Could I be more excited about the Battle of Five Armies?
Yes, because I’m also asking…
Will it end there, or will we see Balin’s triumphant retaking of Moria?
I don’t know, but I do know the movie features the poster child for proving that expanding minor roles and being more fun and fanciful doesn’t mean a drop in quality or power.
Radagast the Brown.
Sylvester McCoy’s portrayal of Radagast is, by any definition, completely goofy, loopy and unhinged.
However, he also:
Defeats a ghostly witch king single handedly and steals his sword.
Raises an ally from the dead (OK, it was a hedgehog, but still, RAISING THE DEAD!)
Turns away a horde of giant evil spiders.
Outraces and confuses a battalion of highly trained and lethal Orcs and wargs on a sledge pulled by BUNNIES.
Fun and fanciful maybe, but the dude FREAKIN’ ROCKS!
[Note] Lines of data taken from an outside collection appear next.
Relaxed structures from a DFT study of an adlayer of EtCp on Mo(110)

They can include metastable forms and reference structures, such as a clean host or a free molecule. Learned potentials proposed many of the starting structures, and made any amorphous part.

A slab (C35H45Mo64), relaxed in rev-vdW-DF2 with the first 32 atoms held:
144
Lattice="10.9074 0 0 -3.6358 10.2836 0 0 0 27.5" pbc="T T F"
Mo 0 0 6
Mo 2.727 0 6
Mo 5.454 0 6
Mo 8.181 0 6
Mo -0.909 2.571 6
Mo 1.818 2.571 6
Mo 4.545 2.571 6
Mo 7.272 2.571 6
Mo -1.818 5.142 6
Mo 0.909 5.142 6
Mo 3.636 5.142 6
Mo 6.363 5.142 6
Mo -2.727 7.713 6
Mo 0 7.713 6
Mo 2.727 7.713 6
Mo 5.454 7.713 6
Mo 0.909 1.285 8.226
Mo 3.636 1.285 8.226
Mo 6.363 1.285 8.226
Mo 9.089 1.285 8.226
Mo 0 3.856 8.226
Mo 2.727 3.856 8.226
Mo 5.454 3.856 8.226
Mo 8.181 3.856 8.226
Mo -0.909 6.427 8.226
Mo 1.818 6.427 8.226
Mo 4.545 6.427 8.226
Mo 7.272 6.427 8.226
Mo -1.818 8.998 8.226
Mo 0.909 8.998 8.226
Mo 3.636 8.998 8.226
Mo 6.363 8.998 8.226
Mo 9.976 2.544 10.428
Mo 1.804 2.567 10.44
Mo 0.016 7.7 10.448
Mo 2.743 7.739 10.438
Mo 1.825 10.276 10.435
Mo 0.008 0.008 10.464
Mo 8.174 0.011 10.468
Mo 4.526 2.558 10.483
Mo 7.264 2.577 10.47
Mo 0.918 5.144 10.457
Mo 3.648 5.139 10.465
Mo 6.347 5.112 10.478
Mo 9.084 5.145 10.463
Mo -2.705 7.697 10.456
Mo 5.462 7.707 10.485
Mo -0.888 10.279 10.456
Mo -0.027 3.865 12.526
Mo -1.746 8.997 12.534
Mo 9.121 1.347 12.643
Mo 3.573 1.368 12.589
Mo 8.179 3.804 12.625
Mo 1.839 6.419 12.554
Mo 7.398 6.542 12.645
Mo 6.338 8.975 12.604
Mo 0.907 1.244 12.662
Mo 6.377 1.247 12.694
Mo 5.492 3.912 12.705
Mo 4.537 6.402 12.658
Mo 0.921 9.043 12.738
Mo 3.656 8.956 12.704
Mo 2.696 3.83 12.796
Mo -0.793 6.363 12.822
H -3.201 9.109 14.054
H 7.897 5.116 14.193
H -1.11 7.881 14.249
H 5.713 6.503 14.281
C 7.503 8.011 14.435
C 4.773 0.658 14.466
C 6.923 4.565 14.526
H 6.027 10.114 14.482
C 0.873 3.683 14.566
C -0.041 4.871 14.592
C 5.647 5.39 14.598
C 2.266 5.539 14.628
C 0.844 6.06 14.606
C -2.072 7.262 14.567
C 10.213 0.788 14.732
C 2.392 9 14.737
C 6.141 1.108 14.801
H 3.93 1.338 14.757
C 3.293 10.162 14.774
C 2.249 4.084 14.895
C 0.992 9.497 14.851
H 1.448 0.023 15.044
H 0.509 2.782 15.044
H 3.011 6.155 15.132
H -0.898 4.79 15.267
H 0.636 6.891 15.277
H 2.671 8.088 15.27
H 4.256 10.1 15.277
C 0.594 0.585 15.419
H 6.354 1.979 15.427
H 8.377 1.794 15.559
C 9.417 1.534 15.71
C 6.964 8.063 15.767
C 7.123 4.075 15.862
H 2.633 2.352 16.049
C 5.242 5.326 15.976
C -1.984 6.932 15.964
H 6.04 8.575 16.043
C 2.856 3.427 16.112
H 3.946 3.528 16.121
H -0.797 9.518 16.076
H 7.99 3.499 16.168
C 0.268 9.256 16.166
H 4.397 5.87 16.392
H -1.15 6.407 16.423
H 0.286 8.189 16.431
C 0.528 1.147 16.678
C 6.096 4.495 16.715
C 7.831 7.447 16.67
C 10.149 1.744 16.868
H 4.436 0.843 17.187
C 0.879 10.039 17.34
H 1.325 1.128 17.424
H 1.144 3.879 17.381
C 2.239 3.991 17.399
H 2.457 5.066 17.51
H 1.946 9.797 17.472
H 5.242 3.057 18.011
H 9.195 3.326 17.976
C 5.88 3.958 18.105
H 7.761 1.248 18.214
C 9.654 2.338 18.155
C 7.651 7.452 18.158
H 2.621 3.474 18.294
H 0.357 9.789 18.277
H 6.596 7.236 18.389
H 6.84 3.586 18.496
H 7.818 8.489 18.507
H 8.448 5.468 18.579
H 4.356 5.407 18.726
H -0.397 2.518 18.826
H -1.275 6.777 18.774
C 8.639 1.422 18.856
C 8.575 6.506 18.92
H 9.091 0.441 19.071
C 5.24 4.897 19.131
H 5.946 5.663 19.472
H 8.29 1.857 19.805
H 4.915 4.33 20.016
H 8.373 6.538 20

A slab (C35H45Mo64), relaxed in rev-vdW-DF2 with the first 32 atoms held:
144
Lattice="10.9074 0 0 -3.6358 10.2836 0 0 0 27.5" pbc="T T F"
Mo 0 0 6
Mo 2.727 0 6
Mo 5.454 0 6
Mo 8.181 0 6
Mo -0.909 2.571 6
Mo 1.818 2.571 6
Mo 4.545 2.571 6
Mo 7.272 2.571 6
Mo -1.818 5.142 6
Mo 0.909 5.142 6
Mo 3.636 5.142 6
Mo 6.363 5.142 6
Mo -2.727 7.713 6
Mo 0 7.713 6
Mo 2.727 7.713 6
Mo 5.454 7.713 6
Mo 0.909 1.285 8.226
Mo 3.636 1.285 8.226
Mo 6.363 1.285 8.226
Mo 9.089 1.285 8.226
Mo 0 3.856 8.226
Mo 2.727 3.856 8.226
Mo 5.454 3.856 8.226
Mo 8.181 3.856 8.226
Mo -0.909 6.427 8.226
Mo 1.818 6.427 8.226
Mo 4.545 6.427 8.226
Mo 7.272 6.427 8.226
Mo -1.818 8.998 8.226
Mo 0.909 8.998 8.226
Mo 3.636 8.998 8.226
Mo 6.363 8.998 8.226
Mo 9.975 2.545 10.425
Mo 1.805 2.566 10.437
Mo 0.018 7.696 10.448
Mo 2.744 7.737 10.441
Mo 1.826 10.274 10.433
Mo 0.006 0.005 10.468
Mo 8.18 0.008 10.479
Mo 4.524 2.555 10.48
Mo 7.259 2.578 10.464
Mo 0.919 5.145 10.457
Mo 3.649 5.139 10.464
Mo 6.345 5.113 10.474
Mo 9.082 5.146 10.46
Mo -2.71 7.699 10.461
Mo 5.464 7.71 10.49
Mo -0.889 10.276 10.456
Mo -0.032 3.856 12.514
Mo -1.735 8.998 12.523
Mo 3.573 1.361 12.587
Mo 9.109 1.359 12.622
Mo 8.171 3.807 12.623
Mo 1.837 6.41 12.561
Mo 7.384 6.544 12.633
Mo 0.912 1.241 12.664
Mo 6.374 1.242 12.695
Mo 5.485 3.9 12.7
Mo 4.543 6.402 12.659
Mo 3.658 8.945 12.706
Mo 0.918 9.036 12.733
Mo 6.363 8.996 12.659
Mo 2.699 3.828 12.793
Mo -0.789 6.36 12.83
H -3.173 9.027 14.122
H 7.872 5.104 14.198
H 5.695 6.47 14.3
H -1.109 7.826 14.273
C 4.764 0.637 14.463
C 0.864 3.65 14.545
C 6.907 4.539 14.526
C 7.519 7.942 14.48
H 6.037 9.959 14.525
C -0.051 4.838 14.583
C 5.628 5.355 14.604
C 2.255 5.508 14.625
C 0.833 6.029 14.607
C -2.056 7.206 14.61
C 10.21 0.676 14.653
C 2.366 8.967 14.729
C 6.137 1.074 14.799
H 3.928 1.324 14.757
C 0.971 9.477 14.847
C 3.277 10.119 14.769
C 2.24 4.05 14.888
H 0.498 2.75 15.023
H -2.17 10.268 15.012
H 2.999 6.12 15.136
H -0.909 4.749 15.255
H 0.626 6.85 15.292
H 2.636 8.051 15.258
H 4.237 10.042 15.277
C 0.598 0.545 15.355
H 8.354 1.706 15.441
H 6.351 1.937 15.438
C 9.392 1.449 15.607
C 6.96 7.952 15.81
C 7.108 4.032 15.855
H 2.621 2.32 16.049
C 5.225 5.278 15.982
C -1.975 6.839 15.991
C 2.817 3.4 16.123
H 7.974 3.446 16.148
H 6.024 8.44 16.088
H -0.813 9.507 16.085
H 3.904 3.523 16.173
C 0.252 9.239 16.166
H 4.384 5.823 16.407
H 0.264 8.171 16.429
H -1.142 6.314 16.455
C 0.502 1.125 16.602
C 6.085 4.45 16.715
C 7.815 7.307 16.698
C 10.111 1.701 16.765
H 4.442 0.824 17.176
H 1.048 3.819 17.323
C 0.879 10.02 17.333
H 1.287 1.137 17.358
C 2.139 3.95 17.385
H 2.332 5.028 17.503
H 1.946 9.771 17.453
H 9.173 3.308 17.865
C 9.6 2.305 18.043
H 7.675 1.267 18.056
H 5.374 2.973 18.062
C 5.899 3.947 18.121
C 7.634 7.208 18.18
H 2.494 3.438 18.294
H 0.365 9.778 18.276
H 6.598 7.481 18.436
H 6.889 3.71 18.546
H 7.785 6.166 18.507
H -2.44 9.172 18.631
C 8.547 1.408 18.712
H -0.461 2.454 18.733
H 4.169 5.173 18.669
H -1.256 7.849 18.726
H 8.97 0.413 18.92
C -2.3 8.124 18.937
C 5.131 4.851 19.087
H 5.702 5.751 19.342
H 8.195 1.838 19.663
H 4.918 4.313 20.023
H -2.457 8.055 20.024

A slab (C35H45Mo64), relaxed in rev-vdW-DF2 with the first 32 atoms held:
144
Lattice="10.9074 0 0 -3.6358 10.2836 0 0 0 27.5" pbc="T T F"
Mo 0 0 6
Mo 2.727 0 6
Mo 5.454 0 6
Mo 8.181 0 6
Mo -0.909 2.571 6
Mo 1.818 2.571 6
Mo 4.545 2.571 6
Mo 7.272 2.571 6
Mo -1.818 5.142 6
Mo 0.909 5.142 6
Mo 3.636 5.142 6
Mo 6.363 5.142 6
Mo -2.727 7.713 6
Mo 0 7.713 6
Mo 2.727 7.713 6
Mo 5.454 7.713 6
Mo 0.909 1.285 8.226
Mo 3.636 1.285 8.226
Mo 6.363 1.285 8.226
Mo 9.089 1.285 8.226
Mo 0 3.856 8.226
Mo 2.727 3.856 8.226
Mo 5.454 3.856 8.226
Mo 8.181 3.856 8.226
Mo -0.909 6.427 8.226
Mo 1.818 6.427 8.226
Mo 4.545 6.427 8.226
Mo 7.272 6.427 8.226
Mo -1.818 8.998 8.226
Mo 0.909 8.998 8.226
Mo 3.636 8.998 8.226
Mo 6.363 8.998 8.226
Mo 9.971 2.541 10.422
Mo 7.267 2.596 10.449
Mo 9.086 5.149 10.445
Mo 0.007 0.002 10.473
Mo 5.464 0.015 10.45
Mo 8.19 0.002 10.467
Mo 1.823 2.542 10.459
Mo 4.513 2.578 10.458
Mo 0.926 5.143 10.457
Mo 6.341 5.122 10.471
Mo 3.648 5.151 10.455
Mo -2.714 7.697 10.468
Mo 0.016 7.7 10.458
Mo 2.746 7.746 10.461
Mo 5.456 7.716 10.499
Mo -0.893 10.277 10.456
Mo -0.055 3.831 12.486
Mo -1.766 8.996 12.522
Mo 6.369 1.245 12.571
Mo 9.117 1.317 12.617
Mo 8.145 3.831 12.625
Mo 1.837 6.381 12.578
Mo 7.405 6.533 12.605
Mo 0.91 1.238 12.656
Mo 3.665 1.303 12.684
Mo 5.462 3.917 12.679
Mo 4.545 6.415 12.66
Mo 0.903 9.005 12.711
Mo 3.627 9.009 12.733
Mo 6.323 9.008 12.681
Mo 2.711 3.809 12.765
Mo -0.789 6.316 12.836
H -3.172 9.033 14.118
H -1.097 7.803 14.195
H 5.782 6.447 14.315
H 7.766 4.86 14.38
C 0.858 3.513 14.483
C 7.527 7.925 14.464
C 5.227 1.166 14.587
C 6.745 4.384 14.61
C -0.061 4.712 14.572
C 2.248 5.369 14.572
C 0.825 5.898 14.609
C -2.043 7.188 14.577
H 5.877 9.984 14.616
C 4.073 0.26 14.72
C 6.446 0.28 14.654
C 5.618 5.383 14.69
C 10.135 0.637 14.781
C 2.232 3.912 14.843
C 2.345 9.193 14.926
H 0.507 2.602 14.957
C 0.906 9.207 14.981
H 3.1 0.588 15.096
H 8.414 2.037 15.149
H 5.252 2.113 15.134
H 3.014 5.947 15.074
H 7.292 0.632 15.245
H -0.911 4.618 15.254
H 0.638 6.676 15.354
H 4.056 7.928 15.374
C 9.343 1.624 15.528
H 0.316 8.48 15.54
H -2.423 9.996 15.488
C 0.412 0.431 15.639
C 6.989 7.917 15.805
C 6.747 3.754 15.913
C 3.138 8.305 15.862
C 5.143 5.341 16.033
C -1.92 6.847 15.962
H 2.514 2.25 16.128
C 2.777 3.318 16.115
H 3.866 3.383 16.148
H 2.524 7.429 16.115
H 6.057 8.395 16.103
H 7.39 2.939 16.22
H 4.384 6.001 16.447
H -1.081 6.316 16.41
C 9.984 1.964 16.712
C 7.861 7.279 16.68
C 0.285 1.197 16.775
C 5.814 4.342 16.763
H 4.25 9.829 16.995
H 1.055 4.015 17.239
C 3.517 9.026 17.166
C 2.149 4.005 17.334
H 2.479 5.053 17.412
H 8.86 3.649 17.47
H 0.997 1.227 17.601
H 2.627 9.473 17.638
C 9.509 2.839 17.838
H 3.962 8.314 17.879
H 4.778 3.046 18.098
C 5.525 3.86 18.16
C 7.689 7.152 18.162
H -0.531 3.327 18.311
H 2.407 3.496 18.276
H 6.655 7.42 18.43
H 7.872 1.544 18.5
H 7.839 6.101 18.466
H 6.434 3.385 18.56
H -1.195 7.79 18.69
H -2.389 9.107 18.652
H 4.172 5.48 18.759
C 8.774 2.02 18.913
C -2.238 8.053 18.927
C 5.024 4.91 19.155
H 9.423 1.218 19.297
H 5.813 5.625 19.417
H 8.474 2.653 19.762
H -2.375 7.955 20.014
H 4.689 4.426 20.085

A slab (C35H45Mo64), relaxed in rev-vdW-DF2 with the first 32 atoms held:
144
Lattice="10.9074 0 0 -3.6358 10.2836 0 0 0 27.5" pbc="T T F"
Mo 0 0 6
Mo 2.727 0 6
Mo 5.454 0 6
Mo 8.181 0 6
Mo -0.909 2.571 6
Mo 1.818 2.571 6
Mo 4.545 2.571 6
Mo 7.272 2.571 6
Mo -1.818 5.142 6
Mo 0.909 5.142 6
Mo 3.636 5.142 6
Mo 6.363 5.142 6
Mo -2.727 7.713 6
Mo 0 7.713 6
Mo 2.727 7.713 6
Mo 5.454 7.713 6
Mo 0.909 1.285 8.226
Mo 3.636 1.285 8.226
Mo 6.363 1.285 8.226
Mo 9.089 1.285 8.226
Mo 0 3.856 8.226
Mo 2.727 3.856 8.226
Mo 5.454 3.856 8.226
Mo 8.181 3.856 8.226
Mo -0.909 6.427 8.226
Mo 1.818 6.427 8.226
Mo 4.545 6.427 8.226
Mo 7.272 6.427 8.226
Mo -1.818 8.998 8.226
Mo 0.909 8.998 8.226
Mo 3.636 8.998 8.226
Mo 6.363 8.998 8.226
Mo 5.478 0.003 10.439
Mo 4.538 2.55 10.421
Mo 7.271 2.603 10.44
Mo 10.883 0.017 10.46
Mo 1.83 2.567 10.468
Mo 9.992 2.572 10.457
Mo 0.907 5.142 10.486
Mo 3.639 5.146 10.472
Mo 6.334 5.126 10.464
Mo 9.087 5.143 10.477
Mo 0.026 7.679 10.459
Mo 2.739 7.722 10.464
Mo 5.435 7.723 10.48
Mo 8.166 7.713 10.458
Mo -0.899 10.276 10.456
Mo 4.554 10.282 10.458
Mo -1.772 9.02 12.473
Mo 6.339 1.238 12.566
Mo 9.092 1.378 12.59
Mo -0.015 3.837 12.628
Mo 2.735 3.828 12.637
Mo 5.461 3.906 12.645
Mo 7.338 6.559 12.573
Mo 0.892 1.251 12.724
Mo 3.677 1.27 12.661
Mo 8.156 3.834 12.652
Mo 1.792 6.324 12.677
Mo -0.919 6.423 12.741
Mo 4.507 6.407 12.655
Mo 0.902 8.947 12.675
Mo 3.621 8.995 12.713
Mo 6.328 9.063 12.729
H 2.414 2.164 13.711
H -3.105 9.047 14.205
C 1.471 4.529 14.275
H -0.612 5.219 14.264
H -1.322 7.511 14.342
C 10.083 0.617 14.524
H 7.723 4.648 14.524
C 0.497 5.667 14.495
H 5.768 6.338 14.458
C 6.396 0.144 14.605
C 5.146 0.994 14.567
C 6.67 4.252 14.642
C -2.352 7.003 14.572
C 7.46 8.022 14.577
C 4.019 0.062 14.712
C 5.561 5.255 14.681
H 5.977 9.875 14.655
C 2.324 9.028 14.789
C 0.886 9.018 14.911
H 8.191 1.738 15.023
H 3.065 0.367 15.137
C 0.526 0.844 15.089
H 5.134 1.925 15.131
H 1.258 0.046 15.212
C 9.259 1.649 15.153
H 4.205 8.026 15.184
H 7.199 0.458 15.275
H 0.333 8.223 15.395
H 2.756 7.07 15.526
C 1.998 4.23 15.565
C 3.18 8.081 15.601
H 2.757 3.47 15.738
C 6.459 3.438 15.807
C 4.816 4.986 15.865
C 0.582 5.97 15.905
C 8.499 6.391 15.868
C 6.892 7.994 15.895
C 0.408 1.829 16.095
C 10.011 2.332 16.133
H 7.052 2.579 16.105
H -1.764 5.584 16.196
H 3.968 5.579 16.184
H 6.094 8.642 16.258
H -0.021 6.702 16.44
C 5.342 3.86 16.528
C 1.492 5.125 16.539
C 7.507 6.991 16.653
H 1.205 2.093 16.786
H 8.592 3.793 16.81
C 3.259 8.523 17.07
C 9.471 3.251 17.184
H 3.726 9.517 17.168
H -0.678 4.006 17.429
H 2.253 8.577 17.516
H 3.702 3.051 17.646
H 5.17 2.083 17.683
C 4.799 3.123 17.723
H 3.861 7.811 17.657
C 1.918 5.29 17.978
H 3.015 5.396 18.018
H 6.858 5.575 18.102
C 7.196 6.622 18.072
H 8.263 1.767 18.24
H 1.518 6.252 18.342
H 6.354 7.235 18.435
C 9.068 2.489 18.455
H 1.78 3.186 18.614
H -1.664 6.155 18.675
H 9.919 1.922 18.862
C 1.509 4.191 18.97
C 8.405 6.79 19.002
H -2.15 7.833 19.005
C 5.163 3.721 19.088
H 8.709 3.178 19.236
H 6.251 3.712 19.243
H 0.427 4.195 19.156
H 4.821 4.763 19.178
H 4.7 3.14 19.9
H 2.013 4.349 19.936
H 8.153 6.508 20.035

McCoy’s competence hidden behind silliness was very similar to his interpretation of a certain Time Lord, which brings up an important point:
His inclusion means we have a scene of Magneto, Agent Smith, Colonel-Doctor Irina Spalko and Dracula discussing the importance of the quest of Arthur Dent/John Watson against Sherlock Holmes/John Harrison; based on evidence provided by the Seventh Doctor.
This is greatest Tolkien centered Geek Conjunction since Mr. Spock sang “The Ballad of Bilbo Baggins” amongst the Radagast like hippies of 1967.
Lightness aside, there are still classically heroic characters. Thorin Oakenshield's inner strength and leadership more closely resemble Aragorn than Gimli, and the loyalty and comradeship earned through battle between he and the dwarves is palpable. Gandalf also has several impressive moments demonstrating he is the same wizard who immortalized the line, “YOU SHALL NOT PASS!” Likely Bard the Bowman and, of course, fellow archer Legolas will be of similar heroic bent. Beorn could go either way, but I expect McCoy’s Scottish countryman Billy Connolly will be closer to “Magnificently Insane Bastard” as Dain Ironfoot, than a classic hero.
This movie packed in an incredible amount of both word for word material from the book and additional material pulled from offhand mentions and throw away lines.
I was convinced by its sheer density, that there was no way we could be getting an expanded edition release for home viewing.
The announcement stating, in the fourth quarter of next year, a version will be released on blu-ray with an additional fifteen to twenty minutes of character moments, epic battles and gorgeous set pieces had me quoting Thorin’s manly tear inducing line:
" I've never been so wrong in all my life."
"(Peter Jackson) Forgive me for doubting you."